**What to do**
Keep to one stretch of the data below, the lines from the one with "Pt -0.819 2.534 16.634" up to and including the one with "Pt -0.111 5.39 19.348", and return that stretch exactly.

**Stored data**
--- START ---

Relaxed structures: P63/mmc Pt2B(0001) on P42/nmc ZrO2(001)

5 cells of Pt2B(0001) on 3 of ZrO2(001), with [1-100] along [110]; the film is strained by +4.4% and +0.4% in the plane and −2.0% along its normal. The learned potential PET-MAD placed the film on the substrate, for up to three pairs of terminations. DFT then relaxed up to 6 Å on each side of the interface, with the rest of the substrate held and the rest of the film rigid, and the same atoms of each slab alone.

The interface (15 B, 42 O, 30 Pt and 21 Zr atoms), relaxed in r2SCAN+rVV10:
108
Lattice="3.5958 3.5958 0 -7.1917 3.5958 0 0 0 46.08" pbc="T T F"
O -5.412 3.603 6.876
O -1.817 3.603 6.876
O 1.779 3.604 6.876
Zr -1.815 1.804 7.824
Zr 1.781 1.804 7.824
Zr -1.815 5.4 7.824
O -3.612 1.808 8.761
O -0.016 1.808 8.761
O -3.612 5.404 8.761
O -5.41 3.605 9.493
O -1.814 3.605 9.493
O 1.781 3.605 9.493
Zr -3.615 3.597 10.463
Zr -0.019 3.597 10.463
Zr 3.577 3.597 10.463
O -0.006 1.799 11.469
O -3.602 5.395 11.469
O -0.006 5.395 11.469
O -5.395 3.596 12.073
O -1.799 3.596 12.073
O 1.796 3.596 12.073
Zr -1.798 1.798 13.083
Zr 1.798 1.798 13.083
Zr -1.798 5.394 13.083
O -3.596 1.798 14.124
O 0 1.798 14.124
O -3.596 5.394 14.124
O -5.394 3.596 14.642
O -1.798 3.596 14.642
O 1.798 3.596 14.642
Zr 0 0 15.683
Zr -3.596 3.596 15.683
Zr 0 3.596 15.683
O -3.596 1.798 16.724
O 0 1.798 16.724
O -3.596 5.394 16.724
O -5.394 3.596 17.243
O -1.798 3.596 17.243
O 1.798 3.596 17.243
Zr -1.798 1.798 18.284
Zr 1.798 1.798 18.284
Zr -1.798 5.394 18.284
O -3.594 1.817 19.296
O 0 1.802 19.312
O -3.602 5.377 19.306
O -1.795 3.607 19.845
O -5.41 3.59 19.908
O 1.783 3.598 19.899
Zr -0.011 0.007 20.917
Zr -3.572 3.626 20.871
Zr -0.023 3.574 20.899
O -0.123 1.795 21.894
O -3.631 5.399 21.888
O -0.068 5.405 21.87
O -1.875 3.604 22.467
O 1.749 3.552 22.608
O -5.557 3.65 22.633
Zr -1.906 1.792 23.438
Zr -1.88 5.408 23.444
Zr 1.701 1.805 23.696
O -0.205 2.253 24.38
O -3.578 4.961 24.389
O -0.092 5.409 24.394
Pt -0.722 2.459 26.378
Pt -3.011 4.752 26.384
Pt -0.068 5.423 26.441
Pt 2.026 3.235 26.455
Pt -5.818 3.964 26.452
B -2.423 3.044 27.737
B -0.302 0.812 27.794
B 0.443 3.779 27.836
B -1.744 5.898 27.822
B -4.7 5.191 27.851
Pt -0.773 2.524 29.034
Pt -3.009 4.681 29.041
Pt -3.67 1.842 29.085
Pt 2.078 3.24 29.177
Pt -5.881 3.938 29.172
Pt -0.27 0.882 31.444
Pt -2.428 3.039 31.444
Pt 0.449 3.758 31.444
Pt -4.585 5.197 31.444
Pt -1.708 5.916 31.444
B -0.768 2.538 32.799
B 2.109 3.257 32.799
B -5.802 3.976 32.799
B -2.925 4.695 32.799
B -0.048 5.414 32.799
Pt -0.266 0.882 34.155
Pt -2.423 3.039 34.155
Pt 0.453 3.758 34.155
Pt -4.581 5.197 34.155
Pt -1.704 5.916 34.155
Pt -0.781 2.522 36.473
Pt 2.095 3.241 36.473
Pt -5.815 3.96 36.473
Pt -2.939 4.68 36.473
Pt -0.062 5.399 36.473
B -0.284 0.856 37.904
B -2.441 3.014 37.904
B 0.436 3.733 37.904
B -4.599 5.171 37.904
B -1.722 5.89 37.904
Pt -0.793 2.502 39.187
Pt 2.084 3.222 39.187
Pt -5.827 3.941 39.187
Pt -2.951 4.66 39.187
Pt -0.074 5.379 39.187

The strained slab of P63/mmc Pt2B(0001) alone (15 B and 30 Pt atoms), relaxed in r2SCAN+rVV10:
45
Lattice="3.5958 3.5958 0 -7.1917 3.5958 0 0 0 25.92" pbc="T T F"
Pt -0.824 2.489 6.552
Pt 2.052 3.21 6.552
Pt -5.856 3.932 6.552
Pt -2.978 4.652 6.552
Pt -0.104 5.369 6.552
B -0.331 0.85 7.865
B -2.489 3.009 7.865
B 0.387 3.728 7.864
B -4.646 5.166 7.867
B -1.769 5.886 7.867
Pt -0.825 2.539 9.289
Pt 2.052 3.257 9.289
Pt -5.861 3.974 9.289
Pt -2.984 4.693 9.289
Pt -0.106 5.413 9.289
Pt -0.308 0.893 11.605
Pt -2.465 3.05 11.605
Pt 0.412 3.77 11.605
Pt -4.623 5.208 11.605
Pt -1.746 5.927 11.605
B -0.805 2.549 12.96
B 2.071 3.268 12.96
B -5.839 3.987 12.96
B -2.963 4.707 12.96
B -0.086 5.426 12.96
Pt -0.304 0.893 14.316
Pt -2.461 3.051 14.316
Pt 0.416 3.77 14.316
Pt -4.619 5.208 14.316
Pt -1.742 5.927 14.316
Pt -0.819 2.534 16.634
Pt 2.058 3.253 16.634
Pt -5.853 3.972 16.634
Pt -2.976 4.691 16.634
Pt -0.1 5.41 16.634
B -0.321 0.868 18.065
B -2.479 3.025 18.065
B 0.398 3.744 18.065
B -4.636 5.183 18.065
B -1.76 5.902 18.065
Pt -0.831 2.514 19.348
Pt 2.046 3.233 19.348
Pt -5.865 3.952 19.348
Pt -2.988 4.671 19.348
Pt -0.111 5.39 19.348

--- END ---
--- START ---

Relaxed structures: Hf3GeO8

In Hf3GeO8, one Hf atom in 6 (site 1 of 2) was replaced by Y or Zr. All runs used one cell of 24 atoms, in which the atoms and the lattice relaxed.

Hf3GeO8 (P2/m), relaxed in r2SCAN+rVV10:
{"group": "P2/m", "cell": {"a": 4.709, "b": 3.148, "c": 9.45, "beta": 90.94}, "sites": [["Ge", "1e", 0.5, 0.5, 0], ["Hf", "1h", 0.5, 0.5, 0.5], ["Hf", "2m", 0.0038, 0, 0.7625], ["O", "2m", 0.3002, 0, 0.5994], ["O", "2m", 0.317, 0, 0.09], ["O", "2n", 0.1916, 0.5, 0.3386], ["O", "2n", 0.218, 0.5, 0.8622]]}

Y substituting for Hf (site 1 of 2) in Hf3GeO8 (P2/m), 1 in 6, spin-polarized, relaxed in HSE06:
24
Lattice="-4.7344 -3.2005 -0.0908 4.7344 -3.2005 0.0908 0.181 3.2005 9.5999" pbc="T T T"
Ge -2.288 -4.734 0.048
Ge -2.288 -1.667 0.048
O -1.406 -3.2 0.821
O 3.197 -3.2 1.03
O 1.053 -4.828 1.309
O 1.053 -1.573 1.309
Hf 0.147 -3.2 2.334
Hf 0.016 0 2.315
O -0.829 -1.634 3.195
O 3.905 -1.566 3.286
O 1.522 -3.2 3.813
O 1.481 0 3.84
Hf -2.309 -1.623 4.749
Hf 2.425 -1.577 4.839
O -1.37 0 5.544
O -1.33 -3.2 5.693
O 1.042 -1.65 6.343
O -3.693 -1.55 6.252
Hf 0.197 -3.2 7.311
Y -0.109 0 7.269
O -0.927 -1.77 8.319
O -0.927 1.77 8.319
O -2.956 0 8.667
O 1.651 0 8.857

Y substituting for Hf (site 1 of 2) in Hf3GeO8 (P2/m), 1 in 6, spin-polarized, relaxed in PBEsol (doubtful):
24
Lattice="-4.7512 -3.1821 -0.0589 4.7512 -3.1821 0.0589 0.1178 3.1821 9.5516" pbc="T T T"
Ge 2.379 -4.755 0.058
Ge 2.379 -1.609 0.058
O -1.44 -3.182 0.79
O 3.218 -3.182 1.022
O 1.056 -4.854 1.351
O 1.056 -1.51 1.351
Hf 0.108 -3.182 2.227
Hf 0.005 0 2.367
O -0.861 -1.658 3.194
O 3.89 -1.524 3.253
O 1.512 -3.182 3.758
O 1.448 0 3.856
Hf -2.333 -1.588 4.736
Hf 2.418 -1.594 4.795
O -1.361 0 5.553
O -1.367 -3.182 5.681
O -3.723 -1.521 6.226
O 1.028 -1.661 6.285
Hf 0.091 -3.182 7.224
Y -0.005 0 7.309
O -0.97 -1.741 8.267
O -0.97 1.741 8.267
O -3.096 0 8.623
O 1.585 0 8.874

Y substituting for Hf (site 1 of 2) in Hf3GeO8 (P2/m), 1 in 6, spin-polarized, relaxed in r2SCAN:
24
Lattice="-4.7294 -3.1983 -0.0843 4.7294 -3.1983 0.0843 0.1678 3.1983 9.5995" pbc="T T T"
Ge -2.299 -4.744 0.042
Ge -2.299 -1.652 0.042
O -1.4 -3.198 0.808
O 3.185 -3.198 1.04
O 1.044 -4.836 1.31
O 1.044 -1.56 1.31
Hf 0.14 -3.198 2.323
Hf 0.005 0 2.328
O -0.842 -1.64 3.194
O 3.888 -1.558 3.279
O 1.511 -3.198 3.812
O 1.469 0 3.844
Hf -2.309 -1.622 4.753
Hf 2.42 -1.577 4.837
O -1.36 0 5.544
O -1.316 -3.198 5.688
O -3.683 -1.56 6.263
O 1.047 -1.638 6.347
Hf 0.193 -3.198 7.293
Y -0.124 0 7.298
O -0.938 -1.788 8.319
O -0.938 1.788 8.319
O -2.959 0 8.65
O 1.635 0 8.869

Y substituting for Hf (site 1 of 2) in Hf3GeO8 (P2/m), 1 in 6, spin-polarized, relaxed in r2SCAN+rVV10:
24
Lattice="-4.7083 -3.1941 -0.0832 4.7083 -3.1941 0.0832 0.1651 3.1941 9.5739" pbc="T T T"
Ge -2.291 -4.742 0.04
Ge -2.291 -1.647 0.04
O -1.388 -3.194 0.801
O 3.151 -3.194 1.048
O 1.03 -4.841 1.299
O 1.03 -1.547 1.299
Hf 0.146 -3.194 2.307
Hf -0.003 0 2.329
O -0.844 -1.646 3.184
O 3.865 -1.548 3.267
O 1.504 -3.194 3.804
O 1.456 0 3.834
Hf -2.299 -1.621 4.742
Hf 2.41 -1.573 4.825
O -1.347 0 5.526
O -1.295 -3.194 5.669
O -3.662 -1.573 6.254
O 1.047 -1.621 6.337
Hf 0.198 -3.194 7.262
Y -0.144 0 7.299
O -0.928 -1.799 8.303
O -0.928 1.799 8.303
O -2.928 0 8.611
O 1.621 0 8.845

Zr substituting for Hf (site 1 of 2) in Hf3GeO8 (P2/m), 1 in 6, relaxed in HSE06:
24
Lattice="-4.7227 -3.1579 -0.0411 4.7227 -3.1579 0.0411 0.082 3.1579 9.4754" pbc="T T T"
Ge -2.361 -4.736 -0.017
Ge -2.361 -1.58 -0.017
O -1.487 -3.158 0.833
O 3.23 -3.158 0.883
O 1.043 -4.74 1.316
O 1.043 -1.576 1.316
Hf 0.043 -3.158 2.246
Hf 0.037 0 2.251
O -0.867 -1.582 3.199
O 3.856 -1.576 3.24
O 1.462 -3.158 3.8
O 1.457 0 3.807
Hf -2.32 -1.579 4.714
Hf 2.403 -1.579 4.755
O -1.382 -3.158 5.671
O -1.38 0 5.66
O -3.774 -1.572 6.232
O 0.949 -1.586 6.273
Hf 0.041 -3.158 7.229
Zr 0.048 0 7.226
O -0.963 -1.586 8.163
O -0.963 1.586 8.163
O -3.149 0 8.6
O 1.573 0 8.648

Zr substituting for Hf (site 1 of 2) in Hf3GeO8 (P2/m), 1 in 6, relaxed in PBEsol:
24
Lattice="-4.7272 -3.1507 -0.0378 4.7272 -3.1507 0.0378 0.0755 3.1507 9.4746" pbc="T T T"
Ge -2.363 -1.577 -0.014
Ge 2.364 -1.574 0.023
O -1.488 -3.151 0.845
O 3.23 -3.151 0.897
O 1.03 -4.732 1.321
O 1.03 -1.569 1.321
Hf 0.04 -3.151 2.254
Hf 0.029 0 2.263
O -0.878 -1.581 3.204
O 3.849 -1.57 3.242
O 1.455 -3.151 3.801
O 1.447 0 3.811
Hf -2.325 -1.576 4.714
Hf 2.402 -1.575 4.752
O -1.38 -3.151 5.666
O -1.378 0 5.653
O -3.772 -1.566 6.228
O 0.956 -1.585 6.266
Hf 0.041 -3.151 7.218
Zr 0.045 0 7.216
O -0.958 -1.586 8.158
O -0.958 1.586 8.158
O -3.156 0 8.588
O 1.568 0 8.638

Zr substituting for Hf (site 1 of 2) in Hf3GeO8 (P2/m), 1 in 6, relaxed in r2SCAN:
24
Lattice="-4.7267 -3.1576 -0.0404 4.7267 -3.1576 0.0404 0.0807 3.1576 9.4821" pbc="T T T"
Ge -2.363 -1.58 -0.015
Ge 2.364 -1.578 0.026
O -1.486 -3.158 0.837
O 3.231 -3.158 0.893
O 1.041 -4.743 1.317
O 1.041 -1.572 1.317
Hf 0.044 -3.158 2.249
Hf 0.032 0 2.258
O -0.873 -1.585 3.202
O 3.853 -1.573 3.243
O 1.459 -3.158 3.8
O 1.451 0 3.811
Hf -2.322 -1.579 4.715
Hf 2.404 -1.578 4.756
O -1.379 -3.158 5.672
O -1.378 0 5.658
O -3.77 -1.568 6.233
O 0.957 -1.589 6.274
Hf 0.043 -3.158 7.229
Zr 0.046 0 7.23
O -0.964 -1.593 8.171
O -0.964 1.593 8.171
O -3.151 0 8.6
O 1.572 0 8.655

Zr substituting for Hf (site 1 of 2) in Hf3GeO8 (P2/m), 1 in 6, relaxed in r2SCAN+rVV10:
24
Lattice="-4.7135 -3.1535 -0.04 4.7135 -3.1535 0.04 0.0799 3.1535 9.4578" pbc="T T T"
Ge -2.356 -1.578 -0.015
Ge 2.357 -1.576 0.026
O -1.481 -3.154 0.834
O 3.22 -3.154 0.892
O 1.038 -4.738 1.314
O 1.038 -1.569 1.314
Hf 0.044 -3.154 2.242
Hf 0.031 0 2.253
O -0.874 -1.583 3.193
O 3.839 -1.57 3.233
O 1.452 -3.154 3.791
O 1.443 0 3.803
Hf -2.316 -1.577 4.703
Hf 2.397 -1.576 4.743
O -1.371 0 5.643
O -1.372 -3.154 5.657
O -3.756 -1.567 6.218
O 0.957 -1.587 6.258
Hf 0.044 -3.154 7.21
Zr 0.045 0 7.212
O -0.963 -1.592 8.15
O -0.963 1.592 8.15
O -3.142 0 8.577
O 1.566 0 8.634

--- END ---

**Answer box**
Pt -0.819 2.534 16.634
Pt 2.058 3.253 16.634
Pt -5.853 3.972 16.634
Pt -2.976 4.691 16.634
Pt -0.1 5.41 16.634
B -0.321 0.868 18.065
B -2.479 3.025 18.065
B 0.398 3.744 18.065
B -4.636 5.183 18.065
B -1.76 5.902 18.065
Pt -0.831 2.514 19.348
Pt 2.046 3.233 19.348
Pt -5.865 3.952 19.348
Pt -2.988 4.671 19.348
Pt -0.111 5.39 19.348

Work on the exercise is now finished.